Now, amid the economic meltdown, Frank and others want to recapture some of that bounty and redirect it to the U.S. Treasury. Co-sponsors of the bill include Peter King, R-N.Y., and Shelley Berkley, D-Nev.
"Chairman Frank's bill is a welcome and realistic approach to U.S. internet gambling," Michael Brodsky, chief executive of Youbet.com, said in a written statement Wednesday.
"Illegal U.S. online gambling is a growing multi-billion dollar industry," Brodsky said. "Chairman Frank's bill recognizes those realities and would bring this underground activity into the light ... providing much needed revenue in these difficult economic times."
Also on Wednesday, Frank said he would introduce separate legislation to delay implementation of the rules associated with UIGEA. "The legislation will stop federal regulators from enforcing the UIGEA until Congress has had a chance to decide national policy," according to a written statement from Frank's committee.
Frank said he hopes to have his panel act on the legislation before the August recess of Congress, but passage is by no means assured.

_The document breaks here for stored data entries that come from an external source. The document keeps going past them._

First-principles data

Q: What does QSGW give for SrCd$_2$Sb$_2$ (space group P$\bar{3}$m1) (at the r2SCAN+rVV10 geometry)?
A: The computed band gap is 0.82 eV.

Q: What does DD-r2SCANH with spin-orbit coupling give for HgIn2Se4 (space group I-4) (on the r2SCAN+rVV10 structure)?
A: The computed band gap is 1.53 eV.
Experimentally, it has a band gap of 1.45 eV.

Q: What does G0W0 from r2SCAN give for hexagonal Na3Sb (space group P63/mmc) (on the r2SCAN+rVV10 structure)?
A: The computed band gap is 1.49 eV.
As measured, Na3Sb (P63/mmc) has a band gap of 1.1 eV (hexagonal, Na3As type, n-type).

Task: estimate the mTASK result for AgAsSe2 (space group R-3m) (on the r2SCAN structure).
Answer: computed band gap 0.36 eV
In the lab, AgAsSe2 (rocksalt (B1), Fm-3m) shows a band gap of 0.9 eV.

Task: estimate the HSE06 hybrid DFT result for rhombohedral perovskite CsGeI$_3$.
Answer: computed band gap 1.46 eV
As measured, it has a band gap of 1.63 eV.

Task: estimate the PBE0 result for FeGa$_3$ (space group P4$_2$/mnm) (at the r2SCAN geometry).
Answer: computed band gap 1.61 eV

Q: What does G0W0 from r2SCAN give for CaZn$_2$N$_2$ (space group P$\bar{3}$m1) (at the r2SCAN geometry)?
A: The computed band gap is 2.00 eV.
As measured, it has a band gap of 1.92 eV (trigonal, isostructural to CaMg2N2, ceramic, 300 K, photoluminescence).

Q: What does B3LYP give for K$_3$B$_6$O$_{10}$Br (space group R3m) (at the r2SCAN geometry)?
A: The computed band gap is 6.94 eV.

Task: estimate the PBE0 result for K$_2$AgIn$_3$Se$_6$ (space group C2/c).
Answer: computed band gap 2.73 eV

Task: estimate the vdW-DF3-opt2 result for BaSnS$_2$ (space group P2$_1$/c).
Answer: computed band gap 1.70 eV
Experiment gives it a band gap of 2.4 eV (monoclinic).

Q: What does B3LYP give for Ga$_2$SnGeS$_6$ (space group Fdd2) (at the r2SCAN+rVV10 geometry)?
A: The computed band gap is 2.53 eV.

Task: estimate the B3LYP result for K$_2$PdSe$_{10}$ (space group Pbam) (remark: it relaxed far from the starting structure).
Answer: computed band gap 2.41 eV

Q: What does r2SCAN with spin-orbit coupling give for Ba$_2$InSbSe$_5$ (space group Cmc2$_1$) (at the r2SCAN+rVV10 geometry)?
A: The computed band gap is 1.12 eV.
In the lab, it shows a band gap of 1.92 eV (powder).

Task: estimate the BLYP result for pyrite-type SiAs$_2$ (space group Pa$\bar{3}$).
Answer: computed band gap 0.00 eV

Task: estimate the MS2 result for KCu$_3$S$_2$ (space group C2/m).
Answer: computed band gap 0.63 eV
Experimentally, it has a band gap of 1.46 eV (powder, UV-vis absorption).

Q: What does r2SCANh give for cubic perovskite TlMnCl3 (space group Pm-3m)?
A: The computed band gap is 4.76 eV.

Q: What does r2SCAN+rVV10 give for monoclinic La$_2$Ti$_2$O$_7$?
A: The computed band gap is 3.29 eV.
Experimentally, it has a band gap of 3.8 eV (monoclinic perovskite).

Q: What does CAM-B3LYP give for marcasite-type RuSb$_2$ (at the r2SCAN geometry)?
A: The computed band gap is 2.93 eV.
In the lab, it shows a band gap of 0.29 eV (marcasite, single crystal, electrical resistivity).

Task: estimate the HISS result for α-CoI$_2$ (space group P$\bar{3}$m1) (cell and atomic positions from r²SCAN+U+rVV10).
Answer: computed band gap 3.44 eV

Q: What does HISS give for Sm2O3 (space group C2/m) (on the r2SCAN structure) (remark: 4f levels left out)?
A: The computed band gap is 6.00 eV.
In the lab, Sm2O3 (B-form, C2/m) shows an optical gap of 5.04 eV (film, 298 K, UV absorption edge).

Task: estimate the r2SCAN meta-GGA result for BaAg$_2$SnS$_4$ (space group I222).
Answer: computed band gap 0.82 eV
In the lab, it shows a band gap of 1.88 eV (orthorhombic, single crystal).

Task: estimate the HSE06+D3 result for Cs$_2$Cd$_3$Te$_4$ (space group Ibam).
Answer: computed band gap 2.57 eV
Experimentally, Cs2Cd3Te4 (Ibam) has a band gap of 2.45 eV (single crystal, direct, undoped).

Q: What does revPBE give for cassiterite (SnO$_2$)?
A: The computed band gap is 0.59 eV.
In the lab, it shows a band gap of 3.5 eV (approximate).

Task: estimate the HSE06, corrected for spin-orbit coupling result for AgAlTe2 (space group I-42d).
Answer: computed band gap 1.89 eV
In experiments on it, the band gap is 2.27 eV.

Last year, a similar measure failed to win congressional approval.
And this latest attempt ran into immediate opposition Wednesday.
Said Rep. Spencer Bachus, R-Ala.: "Illegal offshore Internet gambling sites are a criminal enterprise and allowing them to operate unfettered in the United States would present a clear danger to our youth, who are subject to becoming addicted to gambling at an early age."